Trying Linear Models:

cm <- clean_movies

cm$original_title <- NULL
cm <- na.omit(cm)

trainingRowIndex <- sample(1:nrow(cm), 0.8*nrow(cm))
trainingData <- cm[trainingRowIndex, ]
testData  <- cm[-trainingRowIndex, ]
trueIncome <- cm[-trainingRowIndex, 'income']

#Model with everything:
genMod <- lm(income ~., data = trainingData)
pred <- predict(genMod, testData)
mean(sum((pred - trueIncome)^2))

#Model based on what tree said was most important:
lm1 <- lm(income ~ year + budgetScaled + international + topwriter + avg_vote, data = trainingData)
pred <- predict(lm1, testData)
mean(sum((pred - trueIncome)^2))

#Start removing columns...
mod <- lm(income ~.-month, data = trainingData)
pred <- predict(mod, testData)
mean(sum((pred - trueIncome)^2))

mod <- lm(income ~.-month-languageCount, data = trainingData)
pred <- predict(mod, testData)
mean(sum((pred - trueIncome)^2))

mod <- lm(income ~.-month-languageCount-topproduction, data = trainingData)
pred <- predict(mod, testData)
mean(sum((pred - trueIncome)^2))

mod <- lm(income ~.-languageCount, data = trainingData)
pred <- predict(mod, testData)
mean(sum((pred - trueIncome)^2))

Feature Selection with Boruta package

#Try feature selection:

#For Income:
trainingRowIndex <- sample(1:nrow(cm), 0.8*nrow(cm))
trainingData <- cm[trainingRowIndex, ]
testData  <- cm[-trainingRowIndex, ]
trueIncome <- cm[-trainingRowIndex, 'income']

#Tentative = True
boruta_output <- Boruta(income ~ ., data=trainingData, doTrace=0)
boruta_signif_incomeT <- getSelectedAttributes(boruta_output, withTentative = TRUE)
#Tentative = False
boruta_signif_incomeF <- getSelectedAttributes(boruta_output, withTentative = FALSE)

#For AvgVote:
trainingRowIndex <- sample(1:nrow(vdf), 0.5*nrow(vdf))
trainingData <- vdf[trainingRowIndex, ]
testData  <- vdf[-trainingRowIndex, ]

#Tentative = True
boruta_output <- Boruta(AvgVote ~ .-FemVote-MaleVote, data=trainingData, doTrace=0)
boruta_signif_votesT <- getSelectedAttributes(boruta_output, withTentative = TRUE)
#Tentative = False
boruta_signif_votesF <- getSelectedAttributes(boruta_output, withTentative = FALSE)

#For Males only:
#Tentative = True
boruta_output <- Boruta(MaleVote~.-FemVote-AvgVote, data=trainingData, doTrace=0)
boruta_signif_MvotesT <- getSelectedAttributes(boruta_output, withTentative = TRUE)
#Tentative = False
boruta_signif_MvotesF <- getSelectedAttributes(boruta_output, withTentative = FALSE)

#For Females only:
#Tentative = True
boruta_output <- Boruta(FemVote ~.-AvgVote-MaleVote, data=trainingData, doTrace=0)
boruta_signif_FvotesT <- getSelectedAttributes(boruta_output, withTentative = TRUE)
#Tentative = False
boruta_signif_FvotesF <- getSelectedAttributes(boruta_output, withTentative = FALSE)

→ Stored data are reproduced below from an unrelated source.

First-principles data

We ran HSE06 hybrid DFT on interstitial oxygen in amorphous gallium zinc oxide (Ga:Zn = 1:1) (at a site where it rests at charge 0 as a peroxide ion, with O bonded to Ga at 1.94 Å, Zn at 2.05 Å, Zn at 2.06 Å, and O bonded to Zn at 1.95 Å, Zn at 2.33 Å, Zn at 2.41 Å) (remark: a learned potential made the glass; not checked against measurements, and a related check on crystals missed; one site in one model) and found that its transition level above valence band (0/-2) is 1.25 eV.

When the point defect K<sub>Si</sub> in alpha-Si<sub>3</sub>N<sub>4</sub> (P31c) (6c Wyckoff site, 4 N neighbors, mean distance 1.74 Å) is calculated with DD-RSH-CAM (remark: a charge may not be stable), the transition level above valence band (-1/-2) is 4.06 eV, the transition level below conduction band (-1/-2) is 3.19 eV, the transition level above valence band (-2/-3) is 4.14 eV and the transition level below conduction band (-2/-3) is 3.11 eV.

We ran HSE06 hybrid DFT on the point defect Ta<sub>i</sub> in 4H-SiC (remark: a lower state may be missing; spin-orbit coupling matters here, and is left out; less sure for a partly filled d or f shell; the host's gap may be too narrow; this method missed its lab check) and found that its transition level above valence band (0/-1) is 2.71 eV and its transition level below conduction band (0/-1) is 0.42 eV.

When Cu on In's site in free-standing monolayer InSe is calculated with rev-vdW-DF2 (remark: such values missed their lab check), the transition level above valence band (+2/+1) is -0.73 eV, the transition level below conduction band (+2/+1) is 2.19 eV, the transition level relative to the vacuum level (+2/+1) is -6.88 eV, the transition level above valence band (+1/0) is -0.09 eV, the transition level below conduction band (+1/0) is 1.55 eV and the transition level relative to the vacuum level (+1/0) is -6.25 eV.

We ran r2SCAN with HSE06 band edges on the point defect Mo<sub>Zr</sub> in tetragonal ZrO<sub>2</sub> (remark: less sure for a partly filled d or f shell; a charge may not be stable; the host's gap may be too narrow) and found that its transition level above valence band (0/-1) is 5.10 eV, its transition level below conduction band (0/-1) is 0.61 eV, its transition level above valence band (-1/-2) is 5.26 eV and its transition level below conduction band (-1/-2) is 0.45 eV.

We ran rev-vdW-DF2 on Re_Ti in free-standing monolayer TiS<sub>3</sub> (remark: depends on the cell's size; such values missed their lab check) and found that its transition level above valence band (0/-1) is 1.17 eV, its transition level below conduction band (0/-1) is -0.88 eV and its transition level relative to the vacuum level (0/-1) is -4.40 eV.

When an adatom of As on free-standing monolayer arsenene (buckled honeycomb) is calculated with r2SCAN+rVV10 (remark: depends on the cell's size; such values missed their lab check), the transition level above valence band (+1/0) is -0.18 eV, the transition level below conduction band (+1/0) is 2.10 eV, the transition level relative to the vacuum level (+1/0) is -5.85 eV, the transition level above valence band (0/-1) is 1.44 eV, the transition level below conduction band (0/-1) is 0.48 eV and the transition level relative to the vacuum level (0/-1) is -4.23 eV.

When the N_O defect in a-In-Ga-Zn-O with a cation ratio of In:Ga:Zn = 1:3:2 (on O site, pre-defect bond distances to Ga/Zn/In = 1.84/1.88/2.22 Å) is calculated with r2SCAN meta-GGA (remark: a learned potential made the glass; not checked against measurements, and a related check on crystals missed; one site in one model), the transition level above valence band (+1/-1) is 0.46 eV.

When F substituting for Se in free-standing monolayer 2H-MoSe<sub>2</sub> is calculated with HSE06 hybrid DFT (remark: a charge is only barely stable; such values missed their lab check), the transition level above valence band (0/-1) is 1.91 eV, the transition level below conduction band (0/-1) is 0.06 eV and the transition level relative to the vacuum level (0/-1) is -3.81 eV.

When the point defect C<sub>i</sub> in paratellurite (TeO<sub>2</sub>) is calculated with r2SCAN with HSE06 band edges (remark: a lower state may be missing; the host's gap may be too narrow), the transition level above valence band (0/-1) is 3.08 eV and the transition level below conduction band (0/-1) is 1.09 eV.

We ran DD-r2SCAN on the point defect Au<sub>i</sub> in wurtzite GaN (P6<sub>3</sub>mc) (total magnetic moment 0 μB for q = +1 and 1 μB for q = 0, metastable configuration at q = +1) and found that its transition level above valence band (+1/0) is 3.14 eV and its transition level below conduction band (+1/0) is 0.55 eV.

When CO on S's site in free-standing monolayer 2H-MoS2 is calculated with HSE06 hybrid DFT (remark: such values missed their lab check), the transition level above valence band (-1/-2) is 2.67 eV, the transition level below conduction band (-1/-2) is -0.45 eV and the transition level relative to the vacuum level (-1/-2) is -3.70 eV.

We ran r2SCAN+rVV10 on Al adatom on free-standing monolayer 2H-WSe<sub>2</sub> (remark: such values missed their lab check) and found that its transition level above valence band (+1/0) is 1.27 eV, its transition level below conduction band (+1/0) is 0.43 eV, its transition level relative to the vacuum level (+1/0) is -4.08 eV, its transition level above valence band (0/-1) is 1.96 eV, its transition level below conduction band (0/-1) is -0.26 eV and its transition level relative to the vacuum level (0/-1) is -3.38 eV.

We ran DD-RSH-CAM on the point defect Si<sub>Hf</sub> in monoclinic HfO<sub>2</sub> (P2<sub>1</sub>/c) and found that its transition level above valence band (0/-1) is 5.40 eV, its transition level below conduction band (0/-1) is 1.38 eV, its transition level above valence band (-1/-2) is 5.75 eV and its transition level below conduction band (-1/-2) is 1.03 eV.

We ran r2SCAN with HSE06 band edges + a polaron self-interaction correction on the point defect Be<sub>Al</sub> in alpha-AlF<sub>3</sub> (R-3c) (remark: the host's gap may be too narrow; this method missed its lab check) and found that its transition level above valence band (0/-1) is 3.72 eV and its transition level below conduction band (0/-1) is 6.79 eV.

We ran HSE06 hybrid DFT on an adsorbed F adatom on a free-standing single puckered layer of GeS (remark: one charge is never the lowest in HSE06 (negative U); such values missed their lab check) and found that its transition level above valence band (+1/0) is 1.34 eV, its transition level below conduction band (+1/0) is 1.12 eV, its transition level relative to the vacuum level (+1/0) is -4.25 eV, its transition level above valence band (0/-1) is 0.90 eV, its transition level below conduction band (0/-1) is 1.55 eV and its transition level relative to the vacuum level (0/-1) is -4.69 eV.

When substitutional point defect N_B in an unsupported h-BN monolayer is calculated with rev-vdW-DF2 (remark: such values missed their lab check), the transition level above valence band (+1/0) is 0.51 eV, the transition level relative to the vacuum level (+1/0) is -5.47 eV, the transition level above valence band (0/-1) is 4.74 eV and the transition level relative to the vacuum level (0/-1) is -1.23 eV.

When the point defect O<sub>i</sub> in low quartz (SiO<sub>2</sub>) (lowest formation energy configuration for each q) is calculated with DD-r2SCAN (remark: not checked against measurements), the transition level above valence band (-1/-2) is 6.29 eV, the pressure coefficient of the transition level's height above the valence band (-1/-2) is 120 meV/GPa and the pressure coefficient of the transition level's depth below the conduction band (-1/-2) is 9 meV/GPa.

We ran r2SCAN+rVV10 with spin–orbit coupling on an adatom of S on free-standing monolayer WS2 (2H) under 2% biaxial compression (remark: such values missed their lab check) and found that its transition level above valence band (0/-1) is 2.08 eV, its transition level below conduction band (0/-1) is -0.32 eV and its transition level relative to the vacuum level (0/-1) is -3.58 eV.

When Sb substituting for Mo in free-standing monolayer 2H-MoTe<sub>2</sub> is calculated with rev-vdW-DF2 (remark: such values missed their lab check), the transition level above valence band (0/-1) is 0.60 eV, the transition level below conduction band (0/-1) is 0.50 eV and the transition level relative to the vacuum level (0/-1) is -4.48 eV.

When Ta on Be's site in wurtzite BeO (P63mc) is calculated with r2SCAN with HSE06 band edges (remark: not converged with the cell's size; spin-orbit coupling matters here, and is left out; less sure for a partly filled d or f shell; an unsure finite-size correction; the host's gap may be too narrow), the transition level above valence band (-1/-3) is 8.12 eV and the transition level below conduction band (-1/-3) is 1.45 eV.

We ran PBEsol on r2SCAN geometries on Cu interstitial in a-ZnSnO<sub>3</sub> (lowest-energy site per supercell, averaged over supercells) (remark: not checked against measurements; a learned potential made the glass) and found that its transition level above valence band (+2/+1) is 0.44 eV.

We ran r2SCAN meta-GGA on the Mg<sub>C</sub>-As<sub>C</sub> complex in cubic diamond (C) (lowest formation energy configuration for each q) and found that its transition level above valence band (0/-1) is 2.78 eV, its pressure coefficient of the transition level's height above the valence band (0/-1) is 7 meV/GPa and its pressure coefficient of the transition level's depth below the conduction band (0/-1) is -2 meV/GPa.

When OH on Se's site in free-standing monolayer GaSe is calculated with r2SCAN+rVV10 with spin–orbit coupling (remark: such values missed their lab check), the transition level above valence band (+1/0) is 1.37 eV, the transition level below conduction band (+1/0) is 1.20 eV, the transition level relative to the vacuum level (+1/0) is -4.69 eV, the transition level above valence band (0/-1) is 1.55 eV, the transition level below conduction band (0/-1) is 1.02 eV and the transition level relative to the vacuum level (0/-1) is -4.51 eV.

When Bi_S in free-standing monolayer 1T-HfS<sub>2</sub> is calculated with r2SCAN+rVV10 with spin–orbit coupling (remark: such values missed their lab check), the transition level above valence band (0/-1) is 1.45 eV, the transition level below conduction band (0/-1) is 0.11 eV and the transition level relative to the vacuum level (0/-1) is -5.19 eV.

We ran r2SCAN+rVV10 with HSE06 band edges on the point defect P<sub>Ga</sub> in zincblende GaSb (remark: an unsure finite-size correction; a charge may not be stable; spin-orbit coupling matters here, and is left out) and found that its transition level above valence band (+2/+1) is 0.16 eV and its transition level below conduction band (+2/+1) is 0.72 eV.

We ran HSE06 hybrid DFT on an adatom of W on the S face of free-standing Janus 2H-WSSe monolayer (remark: the same atoms are lower as another defect; such values missed their lab check) and found that its transition level above valence band (+2/+1) is -0.46 eV, its transition level below conduction band (+2/+1) is 2.70 eV, its transition level relative to the vacuum level (+2/+1) is -6.28 eV, its transition level above valence band (+1/0) is 0.62 eV, its transition level below conduction band (+1/0) is 1.62 eV and its transition level relative to the vacuum level (+1/0) is -5.20 eV.

When the C<sub>i</sub>-S<sub>Si</sub> complex in diamond cubic Si (μ<sub>tot</sub>(q = +1) = 1 μB, μ<sub>tot</sub>(q = 0) = 0 μB) is calculated with HSE06 hybrid DFT (remark: the same atoms are lower as another defect), the transition level above valence band (+1/0) is 0.17 eV and the transition level below conduction band (+1/0) is 0.97 eV.

When the point defect P<sub>O</sub> in corundum (Al<sub>2</sub>O<sub>3</sub>) (total magnetic moment 1 μB for q = +2 and 0 μB for q = +1, metastable configuration at q = +1) is calculated with HISS (remark: one charge is never the lowest (negative U); this method missed its lab check), the transition level above valence band (+2/+1) is 3.37 eV and the transition level below conduction band (+2/+1) is 6.08 eV.

We ran r2SCAN with HSE06 band edges on the point defect Mo<sub>Ti</sub> in ordered PbZr<sub>0.5</sub>Ti<sub>0.5</sub>O<sub>3</sub> (R3m) (remark: less sure for a partly filled d or f shell; a charge may not be stable; the host's gap is unsure) and found that its transition level above valence band (+1/0) is 2.62 eV, its transition level below conduction band (+1/0) is 1.25 eV, its transition level above valence band (0/-1) is 2.81 eV and its transition level below conduction band (0/-1) is 1.07 eV.

We ran r2SCAN with HSE06 band edges + a hydrogenic model with r2SCAN's band mass on the point defect Na<sub>i</sub> in zincblende BP (F-43m) (remark: a lower state may be missing) and found that its transition level above valence band (+1/0) is 1.91 eV and its transition level below conduction band (+1/0) is 0.06 eV.

We ran HISS on the point defect Mn<sub>Si</sub> in zincblende Si<sub>0.5</sub>Ge<sub>0.5</sub> (atomically ordered alloy, net magnetization 3 μB/cell (q = 0), 4 μB/cell (q = -1)) (remark: may be a broken-symmetry spin state; this method missed its lab check) and found that its transition level above valence band (0/-1) is 0.48 eV and its transition level below conduction band (0/-1) is 0.87 eV.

Model implementation will allow us to work hand-in-hand with our clientele and discover plausible solutions to their creative project concerns. By allowing access to data on what their project entails: producer, director, starring roles and actors, production company, genre of film, will it be expanded globally and so on, we can conduct experimental models to determine the likelihood of viewership and user interactions on their site. Furthermore, recommending changes to increase probabilities of success for clients. For example, if Netflix is creating a ‘Netflix Original’ with an unknown director and Tom Hanks as the lead role, our models can reveal insights into the breakdown of situational changes. If the director is reassigned to Woody Allen, the projected average rating could increase twofold. Although any model we create can have superior accuracy than a competitor, one factor to consider when using data to predict results is bias. Influence from uncontrolled factors such as scandal or sudden complexities within a movie’s project can result in failures of hitting the ideal mark. Data predictions are useful tools but can only predict within the realms of the data at hand. That being said, with every project we consult with, our database will expand, creating an updated and unique database for each client’s required solutions. Newly discovered stars, immaculate production companies, new-age directors, and so on can also impact the sought out popularity of your film. Adding this data to our database will quickly improve the accuracy of our recommendation.